Brent crude futures gained 28 cents to $85.18 per barrel by 0155 GMT, while U.S. West Texas Intermediate (WTI) crude futures were up 9 cents to $77.99.
Investors expect the U.S. Federal Reserve will hike interest rates by 25 basis points on Wednesday, with a half-point increase by the Bank of England and European Central Bank the following day. Higher rates could slow the global economy and weaken oil demand.
The market also turned its attention to a planned virtual meeting on Feb. 1 at 1100 GMT of the ministers of the Organization of the Petroleum Exporting Countries (OPEC) and others including Russia, a group known as OPEC+.
The panel is expected to recommend keeping the oil producer group’s current output policy unchanged when it meets this week, five OPEC+ delegates told Reuters on Monday.

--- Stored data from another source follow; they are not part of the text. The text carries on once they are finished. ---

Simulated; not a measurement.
{"formula": "Cu3In2GaSe6", "space_group": "C2", "property": "point defect", "of": {"defect": "Ni on Cu's site", "site": ["Cu", "4c", 0.1661, 0.502, 0.3288]}, "method": {"name": "DD-RSH-CAM supercell at one k-point, with the atoms held where r²SCAN left them after a search in PBEsol, and corrected for its size", "program": "VASP 6.6.1, with our DFT code for the band gap and the permittivities, and pydefect 0.10.1 for the correction", "known_error": "Only four levels of V to Ni in semiconductors were checked, which were 0.5 eV from measured ones on average and up to 1.2."}, "notes": ["Where Ni has a partly filled d or f shell, its levels are less sure, since its structures and spins come from semilocal functionals, and a hybrid too can misplace such a shell.", "Only the nearest neighbours are listed, so longer bonds may be left out.", "The remaining notes are on the crystal's structure and ground state.", "r²SCAN puts Cu's and Ag's filled d levels too high, so such a compound's gap is typically 0.6 to 1.1 eV too narrow, and can close."], "caution": "Some of these results are doubtful; see the notes after them.", "structure": {"cell": {"a": 8.107, "b": 11.491, "c": 12.828, "beta": 108.41}, "sites": [["Cu", "2a", 0, 0, 0], ["Cu", "2b", 0, 0.2508, 0.5], ["Cu", "4c", 0.1661, 0.502, 0.3288], ["Cu", "4c", 0.1717, 0.7517, 0.8412], ["In", "2a", 0, 0.501, 0], ["In", "2b", 0, 0.7516, 0.5], ["In", "4c", 0.1656, 1.0014, 0.3295], ["Ga", "4c", 0.1659, 0.2509, 0.8318], ["Se", "4c", 0.0745, 0.6287, 0.6802], ["Se", "4c", 0.0765, 0.8686, 0.1552], ["Se", "4c", 0.089, 0.3692, 0.1752], ["Se", "4c", 0.0968, 0.1321, 0.6652], ["Se", "4c", 0.2306, 0.3798, 0.4897], ["Se", "4c", 0.2326, 0.1303, -0.0034]], "relaxed_in": "r²SCAN", "starting_structure": "a calculated one from the Materials Project"}, "values": {"host_band_gap_eV": 1.38, "stable_charges": [1, 0], "further_charges_may_be_stable": true, "transition_levels": [{"charges": "+1/0", "above_valence_band_eV": null, "below_conduction_band_eV": null}]}, "ground_state": {"method": "r²SCAN", "program": "our DFT code", "energy_above_hull_meV_per_atom": 4, "magnetic_order": "none"}, "notes_on_the_results": {"notes": ["Those differ slightly, which adds to the error of any difference between the runs, and can by itself fail a check.", "Charges from +3 to −1 were calculated, in a supercell of 72 atoms whose images lie 11.5 Å apart. There, at one mean-value k-point, away from Γ, VASP relaxed 24 defect structures with PBEsol, and then, with r²SCAN, the best at each charge that the defect held. A relaxation stops, often at its first step in the second functional, once it is predicted to gain under 4 meV more in the first or 8 meV in the second, and that gain is counted. One that runs out of steps may have up to 50 meV left. The size correction (after Kumagai and Oba) uses a static permittivity of 11.7 to 12.3 by axis, from our DFT code's perturbation theory with r²SCAN. That functional gives this crystal a direct gap of only 0.20 eV, so the permittivity is a rough one, from a coarse k-mesh that avoids the points of high symmetry. Of three sites it is on the one that is lowest at a charge of +1, by 0.02 and 0.04 eV in PBEsol. Its other charges were started only there, and on another site its levels may differ. Of the four sites that Cu has, only three were calculated.", "VASP then ran DD-RSH-CAM on four of the defect's structures and on the perfect cell, with the atoms held. Those are the states that were stable in r²SCAN or might become so, with any other spin that lay lowest in PBEsol but that neither of the two could hold, and the hybrid hasn't tested any other charge. The valence-band top is the perfect cell's highest level, moved by r²SCAN's step from its k-point to the true top, and the gap of 1.4 eV is DD-RSH-CAM's by our DFT code. DD-RSH-CAM's share of exact exchange falls from 100% at short range to 9% at long range, which is the inverse of the crystal's electronic permittivity, and is half way between at 0.4 Å. In our tests DD-RSH-CAM gives Cu₂O its measured gap, but makes those of CuCl, CuBr and CuI 0.5 to 0.8 eV too wide.", "As the Fermi level rises through the gap, the defect's charge goes from +1 to 0. (+1/0) isn't settled: at a charge of 0, a further electron may well be held like the one before it, but this method can't show by how much. It isn't known whether the defect can turn negative.", "Counting from the valence-band top, the study from r²SCAN's energies, in HSE06's gap of 1.0 eV, has (+1/0) at 0.66 eV. That puts (+1/0) 0.29 eV below HSE06's conduction-band bottom.", "At a charge of +1, with two unpaired electrons and 96% of the atoms' spin on one Ni, it has 4 Se at 2.40 Å, where Cu had 4 Se at 2.41 Å.", "In DD-RSH-CAM some of the charge is in a band at a charge of +3, so that state is left out.", "These further numbers aren't settled. By DD-RSH-CAM's own states, at +3, +1, 0 and −1, (+1/0) lies 0.32 eV inside the conduction band."]}, "run_times": {"this_property": ["Our DFT code, r²SCAN DFPT permittivity and Born charges with their ground state (24 atoms, 75 k-points, 768-point k-mesh for the field's response in a reduced basis): 36 min on 32 vCPUs (AMD EPYC).", "Our DFT code, r²SCAN DFPT permittivity and Born charges with their ground state (24 atoms, 18 k-points): 20 min on 16 vCPUs (AMD EPYC).", "Our DFT code, r²SCAN DFPT permittivity and Born charges with their ground state (24 atoms, 288 k-points, further k-points of its own for the field's response): 16 min on 16 vCPUs (AMD EPYC).", "Our DFT code, RPA@r²SCAN dielectric matrix at one q-point with its ground state (24 atoms, 2 k-points, 2,365 empty bands, 100 eV screening cutoff): 2.5 min on 16 vCPUs (AMD EPYC).", "Our DFT code, DD-RSH-CAM single point (24 atoms, 30 k-points): 9.4 min on 32 vCPUs (AMD EPYC).", "Our DFT code, r²SCAN single point (24 atoms, 18 k-points): 31 s on 4 vCPUs (AMD EPYC).", "Our DFT code, HSE06 single point, 2 runs (24 atoms, 30 k-points): 5.0 to 5.2 min each on 32 vCPUs (AMD EPYC).", "Our DFT code, HSE06 single point with band energies (24 atoms, 30 k-points, bands at 5 k-points): 8.4 min on 32 vCPUs (AMD EPYC).", "Our DFT code, r²SCAN single point with band energies (24 atoms, 45 k-points, bands at 4 k-points): 22 s on 16 vCPUs (AMD EPYC).", "Our DFT code, r²SCAN DFPT Γ-point phonons with their ground state (24 atoms, 18 k-points): 3.8 min on 16 vCPUs (AMD EPYC).", "pydefect, finite-size charge corrections, 30 runs: 2 to 4 s each on 4 vCPUs (AMD EPYC), summing to 94 s.", "Its runs, timed or not, include those on the perfect crystal, and the semilocal search for the defect's structures."]}}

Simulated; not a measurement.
{"formula": "MgWO4", "space_group": "P2/c", "property": "the gap in a hybrid that is tuned to an exact condition in this crystal", "method": {"name": "an optimally tuned hybrid, starting from the crystal as relaxed in r²SCAN", "program": "Our DFT code; Quantum ESPRESSO 7.5 and the patched development version 8.0dev_s227 for the tuning; Wannier90 4.0.3", "run_in": "an optimally tuned hybrid with spin–orbit coupling", "in_general": "It is a PBE-based variant of Wing et al.'s hybrid (arXiv:2012.03278). Exact exchange has a share 1/ε∞ at long range. At short range it is tuned until removing an electron from a valence Wannier function costs its level's depth. Elements beyond Ni bring spin–orbit coupling. On 16 simple solids' measured cells, ours missed measured gaps by 0.13 eV on average, 0.4 at worst, allowing for omitted zero-point motion. Quantum ESPRESSO gives the energies, Wannier90 the function, pydefect the images' term and our DFT code the bands. Our own scripts find the share and the function's level and spread, and take spin–orbit coupling and off-mesh edges from a simpler hybrid.", "caveats": ["With r²SCAN's permittivity in place of a hybrid's, this version's gaps lay 0.1 eV under the published method's on average in 16 solids, and 0.3 eV under at most."]}, "notes": ["The crystal as relaxed in r²SCAN was calculated, with no atom moved, in a hybrid based on PBE whose share of exact exchange changes smoothly with the distance between electrons, from one value to another, and is half-way at 1.3 Å. That distance, set by a range parameter of 0.2 per bohr, is held fixed. Quantum ESPRESSO and Wannier90 tuned the share, and our DFT code gave the bands.", "The share at short range was tuned on a Wannier function of the topmost isolated valence bands (12 per formula unit), the one whose mean level was highest in a first trial. Its centre is at O, and its spread is 1.08 Å².", "None of the solids behind this hybrid's stated error has an element beyond Ba, so its error here may be larger."], "values": {"band_gap_by_the_optimally_tuned_hybrid_in_eV": 5.55, "excess_of_the_least_direct_gap_over_the_band_gap_by_the_optimally_tuned_hybrid_in_eV": 0.06, "tuned_share_of_exact_exchange_at_short_range_in_%": 23.6, "spread_of_the_Wannier_function_that_it's_tuned_on_in_Å²": 1.08}, "structure": {"cell": {"a": 4.685, "b": 5.687, "c": 4.923, "beta": 90.5}, "sites": [["Mg", "2e", 0, 0.1712, 0.25], ["W", "2f", 0.5, 0.6827, 0.25], ["O", "4g", 0.243, 0.1229, 0.5995], ["O", "4g", 0.284, 0.3925, 0.0634]], "relaxed_in": "r²SCAN", "starting_structure": "a measured one from the Crystallography Open Database"}, "notes_on_the_results": {"notes": ["At long range the share is 24.4%, the inverse of the electronic permittivity, which by perturbation theory in r²SCAN is 4.10, the mean of the principal values 3.73, 3.98 and 4.60.", "In exact theory, taking an electron out of the highest filled level costs just that level's depth. A solid's bands are too spread out to show whether a hybrid obeys this, so it is asked of the function. In a cell of 48 atoms, with 0.63 eV added for the hole's periodic images, taking the electron out cost 0.02 eV more than the depth at a share of 23%, and 0.27 eV less than the depth at a share of 30%. A straight line through those gives the tuned share, 23.6%. An error of a tenth in the images' term would move that by 1.5 points.", "Band gap in the tuned hybrid, with spin–orbit coupling: 5.55 eV, indirect, from a point near k = (0.31, 0, −0.3) to the zone-boundary point k = (0, 0.5, 0). The least direct gap is 5.60 eV, at the zone-boundary point k = (0, 0.5, 0). Without the coupling the band gap is 5.56 eV. Here k is in the reciprocal axes of the conventional cell."]}, "run_times": {"this_calculation": ["Our DFT code, r²SCAN DFPT permittivity and Born charges with their ground state (12 atoms, 72 k-points, 288-point k-mesh for the field's response in a reduced basis): 76 s on 16 vCPUs (Intel Xeon).", "pydefect, image-charge correction: 3 s on 4 vCPUs (AMD EPYC).", "Our DFT code, PBE-based global hybrid single point with band energies (12 atoms, 48 k-points, bands at 7 k-points): 29 s on 16 vCPUs (AMD EPYC).", "Our DFT code, range-separated hybrid single point (12 atoms, 48 k-points): 22 s on 16 vCPUs (AMD EPYC).", "Our DFT code, r²SCAN+SOC single point with band energies (12 atoms, 48 k-points, with a search for the band edges over many further k-points): 86 s on 16 vCPUs (Intel Xeon).", "Our DFT code, PBE-based global hybrid+SOC single point with band energies (12 atoms, 48 k-points, bands at 2 k-points): 1.9 min on 16 vCPUs (Intel Xeon)."]}}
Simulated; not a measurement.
{"formula": "MgRhIrIn", "space_group": "F-43m", "property": "plasma frequency and Fermi velocity", "method": {"name": "r²SCAN", "program": "The DFT code and BoltzTraP2 26.3.1", "known_error": "In our tests on 28 metals, its plasma frequencies missed the measured ones by 13% in the median and were mostly too high, most of all in the magnets Fe and FeSn, at 1.7 and 2.6 times the measured."}, "notes": ["BoltzTraP2 interpolated the bands from 120 irreducible k-points. The sums over the Fermi surface are at 300 K, without spin–orbit coupling. The plasma frequency is Drude's, unscreened. All electrons are taken to have one mean free path λ, which isn't calculated. Correlations that make electrons heavier are left out."], "structure": {"cell": {"a": 6.305}, "sites": [["Mg", "4a", 0, 0, 0], ["Rh", "4c", 0.25, 0.25, 0.25], ["Ir", "4d", 0.75, 0.75, 0.75], ["In", "4b", 0.5, 0.5, 0.5]], "relaxed_in": "r²SCAN", "starting_structure": "a calculated one from the Alexandria database"}, "values": {"plasma_frequency_eV": 6.08, "rms_fermi_velocity_1e5_m_per_s": 8.82, "resistivity_times_mean_free_path_1e-16_ohm_m2": 11.9}, "ground_state": {"method": "r²SCAN", "program": "dft", "energy_above_hull_meV_per_atom": 21, "magnetic_order": "none"}, "notes_on_the_results": {"notes": ["On their own k-mesh, these sums have 0.28 states per eV and atom at the Fermi level."]}, "run_times": {"this_property": ["r²SCAN single point with band energies, 3 runs (4 atoms, 9×9×9 k-mesh): from 6 s (bands at 56 k-points) to 14 s (bands at 320 k-points) on 4 vCPUs (AMD EPYC), summing to 31 s.", "BoltzTraP2, band interpolation and Boltzmann transport, 2 runs (4 atoms, 4 bands): 7 s (56 irreducible k-points) and 9 s (120 irreducible k-points) on 4 vCPUs.", "Together these used 3.1 vCPU-minutes."]}}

OPEC+ agreed in October to cut its production target by 2 million barrels per day (bpd), about 2% of world demand, from November until the end of 2023.
Russia continues to supply the global market with its oil despite a European Union ban and G7 price cap imposed over its invasion of Ukraine, which pressured prices.
Lending some support to oil prices, the U.S. dollar index has fallen by 1.3% in January so far. A weaker dollar makes crude less expensive for non-U.S. buyers.